Questions are edited for clarity and space, and I write my answer before reading Boswell’s.  We’ll only address baseball-related questions.

Q: Was the last day of the 2011 baseball season the greatest day in baseball history?

A: Well, considering that baseball’s been played for 150+ years, and we’ve only lived to see and judge 25-30 years of it, and we’ve only had baseball readily available on TV to the extent where we could truly appreciate a night like what happened … its tough to say its the best ever.  Yes absolutely though it was the best in recent memory.  Boswell agrees.

Q: Thoughts on the Red Sox’s parting ways with Franconia and possibly Epstein?

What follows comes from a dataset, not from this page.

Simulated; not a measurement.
{"formula": "Co2NbIn", "space_group": "P4/mmm", "property": "orbital make-up of the electronic states", "method": {"name": "r²SCAN, with Löwdin's projections of the states", "program": "our DFT code", "known_error": "In our tests on 61 crystals, our DFT code and VASP agreed within 0.05 eV on a centre and 1 point on a share nine times in ten, but another choice of orbitals often changes a share by 10 to 60% of itself, and typically moves a centre by 0.1 eV, or by 0.3 for an early metal's d and 0.7 for a metal's p."}, "notes": ["Our DFT code projects the states on free atoms' orbitals, made orthogonal by Löwdin's method, and our own script averages over energy, so counts and shares are approximate.", "A shell's centre is the mean energy of the middle 80% of its filled states, over all its element's atoms, and its marks are the means around their 10% and 90% points. Its count includes its share of the bonds, so a formally empty shell has one too.", "Energies are from the Fermi level, and states are counted down to −12 eV, or −17 for Nb 4d, In 5s and In 5p. A shell may have gaps between its marks, so its centre is a mean and needn't be a level. Weight in a distant band can pull a mark far out, and the centre too.", "Densities of states are of both spins, and are converged to about 5%, except beside narrow peaks and in dips. Those at the Fermi level are averaged over about 0.1 eV, so beside a steep edge they take in its tail.", "The rest of the states lies in shells that aren't named, such as most elements' outer s, or in no orbital, as between the atoms. Most metals' empty p shells aren't projected on, so their neighbours' counts and shares take in part of that weight.", "These states are calculated without spin–orbit coupling, which would split In 5p.", "The remaining notes are on the crystal's structure and ground state.", "r²SCAN puts the magnetic metals Cr, Fe and Co too low in energy beside many of their compounds, so one that has been made can seem unstable, most of all where that element is among its competing phases.", "r²SCAN can give a metal moments that are too large, or that the real one lacks, and can choose the wrong order."], "structure": {"cell": {"a": 3.131, "c": 6.132}, "sites": [["Co", "2g", 0, 0, 0.2266], ["Nb", "1c", 0.5, 0.5, 0], ["In", "1d", 0.5, 0.5, 0.5]], "relaxed_in": "r²SCAN", "starting_structure": "a calculated one from the Alexandria database"}, "values": {"filled_shells": {"Co 3d": {"electrons_per_atom": 7.8, "centre_eV": -2.66, "lower_mark_eV": -4.3, "upper_mark_eV": -1.3}, "Nb 4d": {"electrons_per_atom": 4.3, "centre_eV": -3.09, "lower_mark_eV": -4.9, "upper_mark_eV": -1.0}, "In 5s": {"electrons_per_atom": 1.1, "centre_eV": -6.79, "lower_mark_eV": -9.6, "upper_mark_eV": -2.9}, "In 5p": {"electrons_per_atom": 2.5, "centre_eV": -3.93, "lower_mark_eV": -7.7, "upper_mark_eV": -1.2}}, "states_at_the_fermi_level_per_eV_per_atom": 0.47, "mean_states_per_eV_per_atom_in_ranges_from_the_fermi_level": {"−1.5 to 0 eV": 0.61, "−0.3 to 0 eV": 0.28, "0 to 0.3 eV": 0.71, "0 to 1.5 eV": 0.95}, "shares_at_the_fermi_level_percent": {"Nb 4d": 52, "Co 3d": 35, "In 5p": 6, "In 5s": 1, "the rest": 6}, "states_at_the_fermi_level_per_eV_per_atom_of_its_element": {"Co 3d": 0.32, "Nb 4d": 0.98, "In 5s": 0.027, "In 5p": 0.11}}, "ground_state": {"method": "r²SCAN", "program": "our DFT code", "energy_above_hull_meV_per_atom": 59, "magnetic_order": "antiferromagnetic"}, "notes_on_the_results": {"notes": ["Within 1.5 eV of the Fermi level the density of states, per eV and atom and averaged over about 0.1 eV, is highest (1.78) at +0.90 eV. It stays above half of that from +0.73 to +1.38 eV. Within 1.5 eV of the Fermi level it is lowest (0.20) at −0.25 eV.", "The remaining notes are on the crystal's structure and ground state.", "The crystal lies 59 meV per atom above another structure of this formula, one built by analogy with a form of Co₂NbAl, in space group Fm-3m."]}, "run_times": {"this_property": ["Our DFT code, r²SCAN single point with density of states (8 atoms, 363 k-points, 2,646-point k-mesh for the density of states, spin-polarised): 31 s on 16 vCPUs (Intel Xeon)."]}}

A: The Red Sox spent an awful lot of money … and ended up with an awful lot of injuries to those well-paid players, especially in the rotation.  In September they were basically without 3/5ths at one point of the opening day roster.  No team can survive that, especially one that has traded so many of its prospects lately to acquire the hitting talent it has.  Terry Franconia has been there a while and, while its probably not his fault the team plummeted as it did, he’ll take the fall.  Theo Epstein: I’d think he’d want to stay and try to get one more WS win out of this team.  Unfortunately it probably isn’t happening any time soon: his team still has a bunch of under-performers under contract for 2012 and looks to be stuck with a bloated payroll without many impact players, again.  Boswell thinks Franconia got the short end of the stick, and that any firing of Epstein would be a major over-reaction.  Agreed.

Q: Did the Orioles “over-celebrate” by beating the Red Sox on the last day?

A: Maybe so.  But its hard to fault the team for playing and winning a playoff-caliber game.  Boswell didn’t answer this part, but did talk about Matt Moore and how good he’s looked.  Moore was the subject of an analysis post I did over the weekend.  He looked fantastic and could be a secret weapon for Tampa Bay this playoffs.

Q: Will the Red Sox find someone to manage their club as good as Franconia?

A: Probably not; there’s a ton of good candidates out there but in all likelihood we won’t see a major discipline guy taking over.  Odds are that we’ll see a bench coach or someone within the organization.  Boswell says if Valentine goes, expect even more drama.

Q: (Great Question): should a team’s success factor into the Cy Young and MVP voting?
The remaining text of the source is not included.